Privacy: GPS coordinates are the biggest concern. Strip them before sharing publicly. Social media platforms usually strip all EXIF on upload, but direct web publication doesn't.
IPTC and XMP: Rights and Organization
IPTC: Standardized fields for photographer name, copyright, caption, keywords, location, contact info. Embedded in JPEG and TIFF. Survives most file conversions. Essential for stock photography (agencies require IPTC metadata).
XMP: Adobe's extensible metadata format. Stores Lightroom/Camera Raw edit settings as XML. Can be embedded in the file or stored as a sidecar (.xmp file alongside the RAW). DNG files embed XMP directly; proprietary RAWs use sidecar files.
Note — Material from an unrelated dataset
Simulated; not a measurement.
{"material": "amorphous SiO₂/largely crystalline HfO₂ with an oxide layer of 75% Pm and 25% W", "family": "dipole layers between amorphous silica and largely crystalline hafnia", "design": {"dopant": "W", "codopant": "Pm", "share": 75}, "added_cations_1e14_per_cm2": {"Pm": 5.44, "W": 1.81}, "method": "Learned potentials made this structure. NEP89 quenched the two films, and PET-MAD relaxed them, and then, with every mass set to 25 u, melted the middle of the stack at 5000 K, held it at 3200 K for 4.5 ps, cooled it to 1400 K in 9 ps and then to 100 K, and relaxed it. r²SCAN in our DFT code at 500 eV (PAW, Γ point, dipole correction) then relaxed it for up to 12 steps, towards 0.12 eV/Å. Atoms tagged 0 stayed where the potentials put them, and those tagged 2 moved as one body. The undoped stacks' and crystalline oxides' values were calculated beforehand in our DFT code, with the same PAW files. A threshold shift is the vacuum step of a blank, which is the same stack with a layer of HfO₂, less this stack's. The learned potential is poor for open 4f shells, so it melted La in place of Pm, and only the DFT relaxation tells the two apart. There Pm is trivalent, with its 4f electrons held in the core, so their levels are left out of the gap.", "check_against_measurements": "This method missed its check: for six elements, differences between mean shifts were 0.32 V off, where 0.25 was allowed and predicting no change gives 0.44. That supports a large change's direction, and not its size. The other quantities are unchecked. No measured shift was compared for Pm. No measured shift was compared for W.", "limits": "There is no silicon channel, gate metal or fixed charge, and the layer was put at the interface by hand. The potentials have no explicit long-range electrostatics. PET-MAD's energies favour large dipoles more than r²SCAN's do, so it probably exaggerates differences between layers. The slab's free faces can set its gap. The melt's height is fixed by an assumed volume for each oxide, which the added thickness mostly repeats.", "note": "This is one small glass. Its step scatters from glass to glass by 0.6 to 1.2 V, depending on the layer, so only the mean of many is a prediction. A state's shares are as our DFT code divides it among the atoms, and another division would give other shares.", "caution": "Some of these results are doubtful; see the notes after them.", "zero_of_the_shifts": "The blank only adds HfO₂ to HfO₂, which should shift nothing, yet its vacuum step lies 0.26 ± 0.05 V from that of the stack with no layer, for an unknown cause. So the zero of these shifts is unsure by about that much, and those from the blank were mostly more negative than the measured ones.", "threshold_shift_of_all_cells_V": {"mean": -0.418, "standard_error": 0.075, "cells": 128, "mean_from_the_stack_with_no_layer": -0.153}, "r2SCAN": {"vacuum_step_hafnia_less_silica_eV": -1.77, "slab_gap_eV": 3.31, "highest_filled_state_shares": {"Si": 0.03, "O": 0.95, "Hf": 0.0, "W": 0.0, "Pm": 0.02}, "lowest_empty_state_shares": {"Si": 0.01, "O": 0.39, "Hf": 0.06, "W": 0.53, "Pm": 0.01}, "threshold_shift_V": 0.23, "largest_force_left_eV_per_angstrom": 0.092, "dopants": {"Pm": {"effective_coordination_number": 5.77, "oxygen_bond_angstrom": 2.397, "share_of_its_oxygens_on_Si": 0.39, "share_of_its_oxygens_on_Hf": 0.54}, "W": {"effective_coordination_number": 4.5, "oxygen_bond_angstrom": 1.83, "share_of_its_oxygens_on_Si": 0.22, "share_of_its_oxygens_on_Hf": 0.33}}, "Si_O_Si_bridges": 42, "oxygens_on_one_Si": 12, "O_O_bonds": 0}, "structure_from_the_learned_potentials": {"cell_angstrom": [10.5, 10.5, 30.0], "elements": "Si O Si O O O O Si Si Si O Si Si O O O O O Si O O O Si Si O O Si O O Si Si O Si O O O O O Si O O Si O O O O O Si Si O O O O Si Si O O O O O O Si Si O O O O Si O Si O O O Hf Hf O Hf Hf O Hf Hf O O O O O O O O O Hf Hf Hf O O O O O O O Hf Hf Hf Hf O O O O Hf O O O Hf O O Hf O O O O O Hf O O O O O Hf O O O O Hf O Hf Hf Hf Hf O O O O O Hf O W O O O Pm O Pm Pm O Pm O O W O O O Pm Pm O O O O", "tags": "11111001000011011001110101010110000100111000010100101100000111001011101122211121121121111122211112121112121211111212221211212212111211111211122111111111111111111111111", "positions_angstrom": [[6.386, 6.097, 9.768], [9.008, 6.355, 18.48], [0.783, 3.999, 10.722], [2.514, 10.049, 12.484], [7.055, 0.052, 9.728], [4.228, 0.771, 6.099], [3.615, 0.023, 8.453], [0.586, 6.738, 10.124], [8.544, 1.323, 6.215], [1.654, 8.799, 6.719], [7.317, 7.693, 6.196], [6.32, 3.353, 6.251], [6.749, 2.989, 15.732], [7.925, 2.494, 10.16], [10.498, 6.438, 8.64], [5.766, 8.425, 12.826], [0.054, 5.411, 10.913], [3.289, 8.769, 6.55], [4.272, 9.977, 7.068], [4.526, 10.271, 10.87], [6.504, 0.802, 12.235], [6.977, 4.45, 15.054], [1.027, 1.058, 5.93], [6.514, 2.947, 9.371], [3.034, 5.487, 8.116], [5.423, 2.028, 10.089], [7.544, 6.204, 6.839], [0.08, 8.081, 10.752], [8.376, 9.32, 8.079], [3.401, 3.593, 11.941], [4.059, 3.141, 14.782], [3.107, 3.1, 7.225], [0.102, 6.146, 7.06], [7.594, 2.522, 5.666], [7.888, 10.376, 5.799], [5.501, 2.3, 14.918], [9.104, 5.886, 6.532], [1.35, 9.315, 8.261], [3.149, 0.484, 11.341], [9.564, 0.43, 10.209], [2.239, 6.672, 10.271], [2.081, 4.222, 7.76], [1.308, 1.248, 7.536], [0.946, 4.78, 6.753], [2.177, 1.953, 5.152], [10.288, 2.809, 11.0], [8.712, 1.345, 7.859], [5.925, 0.619, 10.766], [7.343, 9.203, 6.799], [6.665, 4.953, 6.258], [4.114, 4.0, 13.348], [1.139, 9.95, 5.672], [2.736, 2.254, 14.739], [3.47, 5.809, 9.675], [8.544, 0.18, 8.983], [5.803, 9.532, 7.191], [6.145, 2.661, 7.729], [0.892, 7.412, 6.411], [7.179, 6.339, 8.417], [4.142, 4.028, 16.153], [1.431, 3.801, 9.227], [9.077, 1.788, 11.098], [2.012, 0.276, 8.647], [4.918, 3.121, 5.414], [1.795, 3.84, 12.003], [10.025, 1.533, 5.57], [1.932, 0.638, 10.214], [7.131, 7.685, 12.374], [6.395, 4.479, 9.849], [3.613, 2.255, 5.925], [4.855, 6.632, 9.654], [8.345, 8.707, 12.695], [1.881, 9.64, 22.999], [8.887, 7.968, 24.129], [0.148, 5.532, 22.521], [0.141, 6.162, 20.597], [8.884, 2.639, 21.985], [8.709, 8.005, 16.929], [8.897, 4.542, 23.027], [4.475, 3.182, 18.131], [5.457, 7.677, 20.231], [7.138, 6.724, 24.257], [2.296, 9.552, 19.81], [7.202, 1.066, 21.619], [5.386, 1.576, 23.704], [6.964, 6.159, 17.021], [10.473, 8.792, 20.459], [5.061, 7.953, 18.204], [1.851, 1.712, 20.057], [6.592, 0.143, 17.872], [3.628, 0.241, 23.536], [7.13, 0.24, 23.548], [5.385, 7.977, 24.123], [5.115, 9.744, 20.045], [3.625, 3.698, 21.499], [7.283, 6.386, 13.395], [0.717, 0.028, 14.591], [3.64, 9.163, 24.839], [10.466, 2.605, 16.588], [8.888, 1.572, 23.72], [0.435, 0.19, 19.871], [1.017, 9.68, 16.302], [3.631, 0.611, 19.826], [3.648, 5.535, 22.52], [3.661, 6.72, 20.579], [1.887, 1.576, 23.702], [7.122, 6.127, 20.399], [1.876, 7.07, 22.323], [7.349, 4.909, 18.579], [3.677, 1.185, 21.787], [8.365, 8.835, 18.733], [7.214, 8.644, 20.838], [1.91, 2.674, 21.94], [5.398, 4.549, 23.016], [0.539, 0.334, 17.876], [0.127, 0.238, 23.547], [5.378, 7.069, 22.317], [3.638, 6.722, 24.26], [5.122, 2.154, 19.872], [0.133, 9.158, 24.848], [7.98, 1.942, 15.609], [4.866, 9.791, 17.175], [7.127, 9.161, 24.848], [2.746, 4.055, 18.438], [1.897, 4.546, 23.018], [0.138, 6.718, 24.266], [7.18, 3.628, 21.438], [7.153, 5.533, 22.519], [0.124, 3.592, 21.429], [8.994, 0.909, 19.406], [9.098, 10.033, 16.378], [5.387, 9.641, 22.987], [7.216, 10.363, 19.741], [1.728, 6.75, 18.554], [9.126, 1.388, 17.317], [8.89, 7.486, 20.219], [5.391, 2.679, 21.88], [1.884, 7.972, 24.128], [5.292, 4.904, 18.808], [1.143, 7.5, 13.976], [10.482, 1.077, 21.716], [8.891, 7.065, 22.321], [8.881, 9.636, 23.002], [1.749, 7.595, 20.279], [3.807, 4.521, 10.663], [0.311, 6.215, 14.955], [4.975, 6.624, 15.098], [5.224, 9.914, 15.271], [1.389, 5.465, 16.174], [0.456, 4.57, 18.409], [2.95, 9.028, 16.355], [0.062, 9.53, 12.365], [3.795, 8.694, 13.928], [9.18, 1.26, 12.628], [7.259, 10.462, 14.132], [6.491, 3.224, 17.321], [0.083, 4.831, 13.898], [6.725, 6.328, 15.156], [0.17, 7.906, 16.484], [3.499, 1.985, 11.826], [3.901, 0.988, 17.848], [3.597, 6.188, 17.368], [0.539, 2.439, 14.331], [8.799, 3.554, 18.606], [9.062, 6.309, 15.515], [7.27, 8.12, 15.463], [7.11, 6.945, 10.927]]}, "structure_after_r2SCAN": {"cell_angstrom": [10.5, 10.5, 30.0], "elements": "Si O Si O O O O Si Si Si O Si Si O O O O O Si O O O Si Si O O Si O O Si Si O Si O O O O O Si O O Si O O O O O Si Si O O O O Si Si O O O O O O Si Si O O O O Si O Si O O O Hf Hf O Hf Hf O Hf Hf O O O O O O O O O Hf Hf Hf O O O O O O O Hf Hf Hf Hf O O O O Hf O O O Hf O O Hf O O O O O Hf O O O O O Hf O O O O Hf O Hf Hf Hf Hf O O O O O Hf O W O O O Pm O Pm Pm O Pm O O W O O O Pm Pm O O O O", "tags": "11111001000011011001110101010110000100111000010100101100000111001011101122211121121121111122211112121112121211111212221211212212111211111211122111111111111111111111111", "positions_angstrom": [[6.355, 6.113, 9.753], [8.469, 6.28, 18.212], [0.685, 4.077, 10.654], [2.348, 10.082, 12.439], [7.033, 0.034, 9.725], [4.228, 0.771, 6.099], [3.615, 0.023, 8.453], [0.59, 6.877, 10.09], [8.544, 1.323, 6.215], [1.654, 8.799, 6.719], [7.317, 7.693, 6.196], [6.32, 3.353, 6.251], [6.316, 2.952, 15.546], [7.783, 2.48, 10.128], [10.498, 6.438, 8.64], [5.667, 8.48, 12.728], [0.153, 5.557, 10.94], [3.289, 8.769, 6.55], [4.272, 9.977, 7.068], [4.466, 10.288, 10.93], [6.513, 0.855, 12.193], [6.57, 4.384, 14.821], [1.027, 1.058, 5.93], [6.406, 2.957, 9.361], [3.034, 5.487, 8.116], [5.323, 1.996, 10.034], [7.544, 6.204, 6.839], [0.04, 8.222, 10.665], [8.376, 9.32, 8.079], [3.227, 3.609, 11.897], [3.677, 3.164, 14.649], [3.107, 3.1, 7.225], [0.102, 6.146, 7.06], [7.594, 2.522, 5.666], [7.888, 10.376, 5.799], [5.055, 2.249, 14.789], [9.104, 5.886, 6.532], [1.35, 9.315, 8.261], [3.075, 0.521, 11.344], [9.535, 0.489, 10.218], [2.246, 6.857, 10.173], [2.081, 4.222, 7.76], [1.308, 1.248, 7.536], [0.946, 4.78, 6.753], [2.177, 1.953, 5.152], [10.024, 3.036, 10.815], [8.712, 1.345, 7.859], [5.884, 0.623, 10.753], [7.343, 9.203, 6.799], [6.665, 4.953, 6.258], [3.848, 4.111, 13.306], [1.139, 9.95, 5.672], [2.342, 2.321, 14.56], [3.428, 5.887, 9.654], [8.544, 0.18, 8.983], [5.803, 9.532, 7.191], [6.145, 2.661, 7.729], [0.892, 7.412, 6.411], [7.179, 6.339, 8.417], [3.748, 4.05, 16.013], [1.394, 3.82, 9.206], [8.984, 1.868, 11.04], [2.012, 0.276, 8.647], [4.918, 3.121, 5.414], [1.602, 3.698, 11.963], [10.025, 1.533, 5.57], [1.907, 0.716, 10.184], [7.028, 7.703, 12.348], [6.271, 4.492, 9.84], [3.613, 2.255, 5.925], [4.834, 6.669, 9.658], [8.232, 8.724, 12.76], [1.385, 9.481, 22.701], [8.391, 7.809, 23.831], [-0.348, 5.373, 22.223], [-0.331, 6.004, 20.28], [8.394, 2.466, 21.666], [8.422, 8.207, 16.668], [8.401, 4.383, 22.728], [3.965, 3.118, 17.937], [4.956, 7.537, 19.932], [6.642, 6.564, 23.959], [1.784, 9.402, 19.42], [6.689, 0.911, 21.338], [4.889, 1.417, 23.406], [6.337, 5.897, 16.825], [10.037, 8.654, 20.296], [4.56, 7.816, 17.918], [1.356, 1.525, 19.797], [6.111, -0.008, 17.662], [3.132, 0.082, 23.238], [6.633, 0.081, 23.25], [4.889, 7.818, 23.825], [4.6, 9.575, 19.811], [3.125, 3.542, 21.208], [7.07, 6.382, 13.334], [0.379, 0.161, 14.43], [3.144, 9.004, 24.541], [10.132, 2.764, 16.312], [8.392, 1.413, 23.421], [-0.09, 0.041, 19.588], [0.789, 9.782, 16.063], [3.138, 0.438, 19.532], [3.152, 5.376, 22.221], [3.162, 6.583, 20.295], [1.391, 1.417, 23.403], [6.663, 5.98, 20.151], [1.38, 6.91, 22.024], [6.883, 4.772, 18.374], [3.189, 1.026, 21.497], [8.172, 8.896, 18.533], [6.739, 8.492, 20.463], [1.411, 2.509, 21.644], [4.902, 4.39, 22.718], [0.052, 0.377, 17.602], [-0.369, 0.079, 23.248], [4.882, 6.909, 22.019], [3.141, 6.562, 23.962], [4.612, 2.004, 19.598], [-0.363, 8.999, 24.55], [7.573, 1.938, 15.424], [4.438, 9.675, 16.891], [6.631, 9.002, 24.55], [2.222, 4.0, 18.16], [1.401, 4.387, 22.72], [-0.358, 6.558, 23.968], [6.688, 3.468, 21.106], [6.657, 5.374, 22.221], [-0.375, 3.426, 21.167], [8.514, 0.944, 19.204], [8.595, 10.11, 16.067], [4.89, 9.482, 22.689], [6.786, 10.266, 19.474], [1.266, 6.667, 18.239], [8.79, 1.585, 17.102], [8.441, 7.367, 19.938], [4.89, 2.521, 21.593], [1.388, 7.813, 23.83], [4.789, 4.801, 18.636], [0.651, 7.579, 13.662], [9.994, 0.909, 21.433], [8.394, 6.906, 22.023], [8.385, 9.477, 22.704], [1.273, 7.462, 19.984], [3.63, 4.6, 10.674], [-0.103, 6.3, 14.696], [4.565, 6.623, 14.853], [4.911, 9.92, 15.022], [1.064, 5.583, 15.862], [0.02, 4.638, 17.931], [2.63, 8.949, 15.964], [-0.138, 9.609, 12.319], [3.639, 8.654, 13.691], [9.206, 1.37, 12.564], [6.986, 10.36, 14.103], [6.021, 3.13, 17.143], [-0.355, 4.873, 13.704], [6.312, 6.268, 15.027], [-0.135, 8.055, 16.184], [3.474, 2.016, 11.824], [3.41, 0.837, 17.561], [3.173, 6.072, 17.123], [0.208, 2.544, 14.09], [8.418, 3.455, 18.214], [8.705, 6.377, 15.43], [6.795, 8.066, 15.455], [7.093, 6.979, 10.895]]}, "notes_on_the_results": {"known_limit": "Where our DFT code holds a lanthanide's 4f shell in the core, it uses pslibrary's PAW files with an added f projector. That projector was set by agreement with VASP, so a repeat in VASP isn't wholly independent. "}, "run_times": ["melt and quench of 2 cells with the learned potential PET-MAD, 64 runs (167 atoms): 3,200 to 5,192 s each on 4 vCPUs (AMD EPYC, Intel Xeon).", "r²SCAN relaxation in our DFT code, 128 runs (167 atoms): 168 to 844 s each on 16 vCPUs (AMD EPYC, Intel Xeon).", "HSE06 single point in our DFT code, 4 runs (167 atoms): 476 to 1,114 s each on 16 vCPUs (AMD EPYC, Intel Xeon)."]}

Preservation: Format conversions can strip metadata. JPG-to-PNG preserves EXIF in most tools. JPG-to-WebP preservation depends on the encoder. Always check that copyright and contact IPTC data survives the conversion chain.
Archival Strategy
Long-term photo storage requires formats that will be readable in 20+ years. Proprietary RAW formats are the biggest risk — if the camera manufacturer abandons a format, your files may require specialized software to open.
Recommended Archival Formats
RAW archival: Keep the original proprietary RAW file (CR3, NEF, ARW) AND convert to DNG as a backup. The proprietary RAW preserves manufacturer-specific features; the DNG ensures readability if the proprietary format becomes unsupported.
Processed archival: TIFF 16-bit with LZW compression. Open standard, universally supported, lossless. Include an embedded AdobeRGB or ProPhoto ICC profile. A 45MP archival TIFF with layers is 200–500MB — plan your storage accordingly.
Storage math: A 1,000-photo shoot at 45MP: ~50GB RAW, ~25GB DNG (converted, lossy compressed), ~250GB TIFF masters (16-bit, layered). Total: ~325GB. At $0.004/GB/month on cold storage (Glacier/Backblaze), that's $1.30/month to archive forever.
The photography format pipeline is straightforward once you map each stage to its requirements: maximum data at capture (RAW), maximum headroom during editing (16-bit TIFF/PSD), minimum file size at delivery (JPEG/WebP), and maximum longevity at archival (DNG + TIFF).
The most expensive mistake is format conversion at the wrong stage. Converting RAW to JPEG before editing destroys headroom you can't recover. Archiving only JPEGs means future edits start from a degraded source. Get the pipeline right, and format decisions become automatic.